Mrs. Towers, "a writer of genuine ability" (Stuart M. Sperry) was the daughter of John Keats’s teacher, John Clarke, and the sister of Charles Cowden Clarke, Keats’s school-friend and mentor. Her husband, [George] John Towers, was also a writer of note.

First (and only) edition of this rare work for adolescents, which, in its broad outlines, resembles the emigration of John Keats's brother George and his wife Georgiana to the United States. The connections between the novel and the real-life experiences of George Keats is explored in Stuart M. Sperry's essay "Isabella Jane Towers, John Towers, and Keats." The story is related "in England, after the Pemberton family’s return to their native land, it recounts the hardships they undergo as emigrants for two years in an Indiana farming settlement on the banks of the 'Tippicana' river, a tributary of the Wabash. During their trip by wagon overland and their subsequent struggle to establish themselves, the family suffers from the depredations of thieves and Indians, the loss of their possessions, and the terrors of the elements. Some of the episodes are quite farfetched, though Mrs. Towers has studied a number of published sources, detailed in the appendices [which includes passages from works by J. Audubon, Baron Cuvier and others], in the effort to make, as she claims in her preface, her account as true to life as possible.

"Now even in this unlikely work one senses the possibility of a connection with [John] Keats, or at least with his brother and sister-in-law, George and Georgiana. The route the Pembertons take, leaving Liverpool by ship, landing in Philadelphia, and proceeding westward by way of Pittsburgh, is the same George and Georgiana (and no doubt many other settlers) followed. …  [like the Pembertons, George was not initially successful and returned to England in 1820 to raise more money].

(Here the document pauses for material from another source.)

ML-DD-r2SCANH with spin-orbit coupling gives triclinic La2Eu2Zr3O12 in P1 a predicted band gap of 4.13 eV. ML-r²SCAN gives Ca3Al2(SeO3)6 in R-3c an E_form of -1.89 eV atom⁻¹. ML-r²SCAN gives tetragonal HfZr3GaAg in P-42m a shear elastic modulus of 45.7 GPa. ML-r2SCAN+rVV10 with HSE06 band edges predicts that orthorhombic IrSi(101) on monoclinic LaNbO4(010) (remark: this method failed a lab check) has an n-type barrier height of 0.94 eV. ML-r²SCAN gives the interface between largely disordered LaSc and a-ZrO2 (remark: a learned potential made the glass) a work of separation with slabs frozen at the interface geometry of 4.68 J/m². ML-r2SCAN with HSE06 band edges gives a Pd/ZnO(000-1) Schottky contact (remark: this method failed a lab check) an n-type barrier height of 0.64 eV. ML-r2SCAN+rVV10 gives K2NiF4-type Ba2ZrS4(001) on top of tetragonal AgTaF6(102) (remark: this method failed a lab check) a separation work of 0.88 J/m². an ML model of the study of a defect (r2SCAN+rVV10, against HSE06's band edges) gives selenium incorporated on the bromine sublattice in orthorhombic CuAlBr4 in Pnma (remark: further charges may be stable) a formation energy of the defect with the Fermi level at mid-gap, under growth conditions that favour it of 0.95 eV. ML-r²SCAN predicts that a (010)-oriented monoclinic Ba2Sr2Mg5SO12 surface in Pc has a surface energy per unit area of 1.08 J/m². ML-r2SCAN with HSE06 band edges gives a Hf5Ge3/InAlP2(001) Schottky contact (remark: this method failed a lab check) an n-type barrier height of 1.05 eV. an ML model of an optimally tuned hybrid gives Na3GaP2O8 in C2/c a predicted band gap of 8.34 eV. ML-r²SCAN gives a (0001)-oriented rhombohedral Laves phase Sm2Rh3Ga surface a work function φ of 2.87 eV. ML-HSE06 + spin-orbit coupling gives GaP0.6875Sb0.3125/ZnSe0.375Te0.625 on In0.3125Ga0.6875As(110) (remark: this method failed a lab check) a conduction band offset E_c(ZnSe0.375Te0.625) − E_c(GaP0.6875Sb0.3125) of 0.39 eV. ML-r²SCAN predicts that cubic NiRuAs in F-43m has an E_form of -0.20 eV atom⁻¹. ML-r2SCAN on a learned potential's paths gives oxygen hopping between interstitial positions in cubic Fe3InO in Pm-3m (path: the easiest) a diffusion energy barrier of 0.95 eV. ML-r2SCAN+rVV10 gives amorphous indium magnesium tin oxide (Mg/(In+Mg+Sn) = 0.37, Sn/(In+Mg+Sn) = 0.24) (remark: a learned potential made the glass) a mass density of 5.75 g/cc. ML-r²SCAN gives hexagonal MgCo6SbAs3 in P-6m2 an unscreened plasma frequency of 1.80 eV. ML-r2SCAN+rVV10 predicts that rhombohedral FrAgH2 in R-3m has a hole effective mass of 1.13 m_e. ML-r2SCAN+rVV10 with HSE06 band edges gives monolayer PtS2 on AuAl2(111) (remark: this method failed a lab check) an n-type barrier height of 1.02 eV. ML-r2SCAN+U gives a (100)-oriented orthorhombic PMoO4 surface in Cmmm an E_vac − E_VBM of 5.83 eV. ML-r2SCAN+rVV10 gives a (010)-oriented orthorhombic Cu2ZnBTe4 surface in Pmmm a surface energy per unit area of 0.32 J/m². ML-r2SCAN with HSE06 band edges gives an IrGa/ZnS(110) Schottky contact (remark: this method failed a lab check) an n-type barrier height of 1.52 eV. ML-r²SCAN predicts that orthorhombic Sr11CaLu24O48 in Imm2 has an E_form of -3.60 eV atom⁻¹. ML-GGA-PBEsol gives monoclinic Li4Ta12Ti9O30 in C2/m a shear elastic modulus of 99 GPa. ML-r2SCAN+rVV10 with HSE06 band edges gives hexagonal YSF(10-10)/orthorhombic GeSe(100) a valence band offset E_v(YSF) − E_v(GeSe) of -2.22 eV. ML-r2SCAN, quasi-harmonic to first order gives triclinic C13H14O4 in P-1 an α_V/3 at 300 K (r2SCAN) of 22.3 10⁻⁶/K. ML-HSE06 + spin-orbit coupling gives an AlAs1−xSbx (x = 0.1875)/InxGa1−xAs (x = 0.3125) heterostructure, pseudomorphic on GaAs(001) (remark: this method failed a lab check) a valence band offset E_v(AlAs0.8125Sb0.1875) − E_v(In0.3125Ga0.6875As) of -0.30 eV. ML-r²SCAN gives a (310)-oriented cubic Hf2Sn2O7 surface in Fd-3m a surface energy per unit area of 0.61 J/m². ML-r2SCAN+rVV10 predicts that Rh(001) on Ti5Si3(10−10) (Mn5Si3 structure) (remark: this method failed a lab check) has an ideal work of separation (W_sep) of 5.65 J/m². ML-r2SCAN+rVV10 gives a (101)-oriented tetragonal Al2Fe21Ir16 surface in I4 a surface energy per unit area of 2.81 J/m². ML-r2SCAN+rVV10 gives the (0001) surface of La3Dy3Cu2Si2S14 in P3 a surface energy per unit area of 0.80 J/m². ML-r2SCAN+rVV10 with HSE06 band edges predicts that cubic BaZrO3(110)/CaFe2O4-type SrY2O4(001) has a valence band offset E_v(BaZrO3) − E_v(SrY2O4) of -0.22 eV.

"Why was Isabella Towers moved to write what was, properly speaking her only real novel about the United States, a country she had never seen? Did her interest in the old boys of her father’s school and in John Keats in particular extend equally to his brother George, whom she must also have known? Did George’s misfortunes in the United States enter into her gloomy view of that country? It is unlikely that we shall ever have settled answers to these questions. However, any discussion of Mrs. Towers and her work in its relation to the Keats family would be incomplete without raising them" (Stuart M. Sperry. "Isabella Jane Towers, John Towers, and Keats" in Keats-Shelley Journal, 1979, vol. 28, pp. 55-57).